Australia’s share of global mineral exploration expenditure has dropped from 20 percent in the 1990s to about 12 percent in 2013. This has paralleled a decline in discovery of new major mineral deposits over the same period, both in Australia and worldwide.
Decreasing mineral exploration success and expenditure in Australia reflects the fact that relatively easy-to-find mineral deposits with a surface expression have largely been discovered. New mineral provinces must be found hidden beneath barren cover rocks and new technologies are needed to search more efficiently and effectively.
Richard Hillis, CEO at DET CRC, commented, “This collaboration provides an opportunity to field test and ‘pull through’ the new technologies that will be required to explore the 80 percent of the Australian continent where mineral deposits are hidden beneath barren cover”.
“It is also a great example of different organisations collaborating under the ‘UNCOVER’ mineral exploration strategy of the Australian Academy of Science,” he said.
Dr Andy Barnicoat, Chief of Geoscience Australia’s Minerals Division, added: “Our goal is to provide pre-competitive data on the mineral potential of unexplored areas of Australia where prospective rocks are obscured by barren cover.
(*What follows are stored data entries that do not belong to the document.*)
[r2SCAN meta-GGA] cubic Ca3Hg3Sb4 (space group I-43d, no. 220): ρ_calc = 7.29 g/cm3, E_hull (compound itself excluded from the hull) = 58 meV atom⁻¹, E_coh per atom = 2.39 eV per atom
[r2SCAN+rVV10] monoclinic Sr2HgSbO6 (space group C2/m, no. 12): ρ_calc = 6.94 g/cm3, E_hull (compound itself excluded from the hull) = 93 meV atom⁻¹, E_coh per atom = 4.44 eV per atom
[r2SCAN+D4] TaSiTe (space group P4/nmm): ρ_calc = 8.80 g/cm3, E_hull (compound itself excluded from the hull) = 57 meV atom⁻¹, Fermi-level density of states = 0.38 per eV per atom
[r2SCAN+U] TlCuO (space group I4/m): ρ_calc = 7.82 g/cm3, E_hull (compound itself excluded from the hull) = 17 meV atom⁻¹
[r2SCAN meta-GGA] cubic Ba4Tc6O19 (space group I23, no. 197): ρ_calc = 5.81 g/cm3, E_hull (compound itself excluded from the hull) = 55 meV atom⁻¹, E_coh per atom = 5.55 eV per atom
[HSE06 hybrid DFT] tetragonal ordered Zr0.5Ti0.5RuRhAl (space group P4mm, no. 99): ρ_calc = 8.62 g/cm3, E_hull (compound itself excluded from the hull) = 9 meV atom⁻¹
[rev-vdW-DF2] orthorhombic HfGeTe4 (space group Pmn2_1, no. 31): ρ_calc = 6.51 g/cm3, E_hull (compound itself excluded from the hull) = 25 meV atom⁻¹ [experiment: HfGeTe4 (orthorhombic, Cmc21): density 7.35 g/cm³ (113 K, X-ray density)]
[vdW-DF3-opt2] hexagonal Ba3Pd3Al2 (space group P-62m, no. 189): ρ_calc = 5.60 g/cm3, E_hull (compound itself excluded from the hull) = 96 meV atom⁻¹, Fermi-level density of states = 0.63 per eV per atom
[r2SCAN meta-GGA] YPd (space group Cmcm): ρ_calc = 7.27 g/cm3, E_hull (compound itself excluded from the hull) = -62 meV atom⁻¹, E_coh per atom = 5.03 eV per atom, Fermi-level density of states = 0.65 per eV per atom
[r2SCAN+U] rhombohedral FeAlO3 (space group R3c, no. 161): ρ_calc = 4.68 g/cm3, E_hull (compound itself excluded from the hull) = 28 meV atom⁻¹
[r2SCAN meta-GGA] hexagonal Mn2BiTe (space group P-6m2, no. 187): ρ_calc = 7.55 g/cm3, E_hull (compound itself excluded from the hull) = 99 meV atom⁻¹, E_coh per atom = 2.98 eV per atom, Fermi-level density of states = 0.26 per eV per atom
[r2SCAN+rVV10] Mo2SiSe4S2 (space group P-3m1): ρ_calc = 5.59 g/cm3, E_hull (compound itself excluded from the hull) = 32 meV atom⁻¹, E_coh per atom = 4.48 eV per atom
[DFT (PBEsol)] rhombohedral YTh3C2As2 (space group R-3m, no. 166): ρ_calc = 9.16 g/cm3, E_hull (compound itself excluded from the hull) = 28 meV atom⁻¹, Fermi-level density of states = 0.24 per eV per atom
[r2SCAN meta-GGA] tetragonal PaBeCSb (space group P4/nmm, no. 129): ρ_calc = 8.31 g/cm3, E_hull (compound itself excluded from the hull) = 160 meV atom⁻¹, E_coh per atom = 5.38 eV per atom
[r2SCAN meta-GGA] rhombohedral RbBaTiNbO6 (space group R3m, no. 160): ρ_calc = 5.71 g/cm3, E_hull (compound itself excluded from the hull) = 28 meV atom⁻¹, E_coh per atom = 6.14 eV per atom
[r2SCAN meta-GGA] rhombohedral gallium(III) oxide (space group R-3, no. 148): ρ_calc = 6.25 g/cm3, E_hull (compound itself excluded from the hull) = 79 meV atom⁻¹, E_coh per atom = 4.85 eV per atom [experiment: Ga2O3 (C2/m): cohesive energy 4.94 eV per atom (heats of formation); Ga2O3 (α, R-3c): density 6.46 g/cm³]
[r2SCAN meta-GGA] monoclinic SrAl2GeO6 (space group P2_1/c, no. 14): ρ_calc = 4.46 g/cm3, E_hull (compound itself excluded from the hull) = 31 meV atom⁻¹, E_coh per atom = 5.88 eV per atom
[r2SCAN meta-GGA] cubic HfNi2Zn (space group Fm-3m, no. 225): ρ_calc = 11.06 g/cm3, E_hull (compound itself excluded from the hull) = 18 meV atom⁻¹, E_coh per atom = 4.70 eV per atom, Fermi-level density of states = 0.58 per eV per atom
[r2SCAN meta-GGA] rhombohedral HfMoC2 (space group R-3m, no. 166): ρ_calc = 10.99 g/cm3, E_coh per atom = 7.33 eV per atom, Fermi-level density of states = 0.305 per eV per atom
[r2SCAN+rVV10] SnGe4Te5 (space group R3m): ρ_calc = 6.20 g/cm3, E_hull (compound itself excluded from the hull) = 28 meV atom⁻¹, E_coh per atom = 3.31 eV per atom
[r2SCAN meta-GGA] monoclinic Hf2Rh5PtB (space group Cm, no. 8): ρ_calc = 13.74 g/cm3, E_hull (compound itself excluded from the hull) = 136 meV atom⁻¹, E_coh per atom = 6.57 eV per atom, Fermi-level density of states = 0.88 per eV per atom
[r2SCAN meta-GGA] monoclinic InGa2Se4 (space group Cc, no. 9): ρ_calc = 4.86 g/cm3, E_hull (compound itself excluded from the hull) = 28 meV atom⁻¹, E_coh per atom = 3.27 eV per atom
[r2SCAN+D3] Te2Se (space group C2): ρ_calc = 5.87 g/cm3, E_hull (compound itself excluded from the hull) = -8 meV atom⁻¹
[r2SCAN+rVV10] rhombohedral BeSiTe2 (space group R3m, no. 160): ρ_calc = 4.68 g/cm3, E_hull (compound itself excluded from the hull) = 189 meV atom⁻¹, E_coh per atom = 3.51 eV per atom, Fermi-level density of states = 0.07 per eV per atom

Drilling provides a critical source of information to confirm the nature of concealed geology, which reduces the technical risk to mineral explorers.
“Through this collaboration we will not only undertake this advanced drilling, but also help develop the new technologies that are required for cost-effective and successful mineral exploration through cover, thereby assisting exploration in all covered areas of the Australian continent.”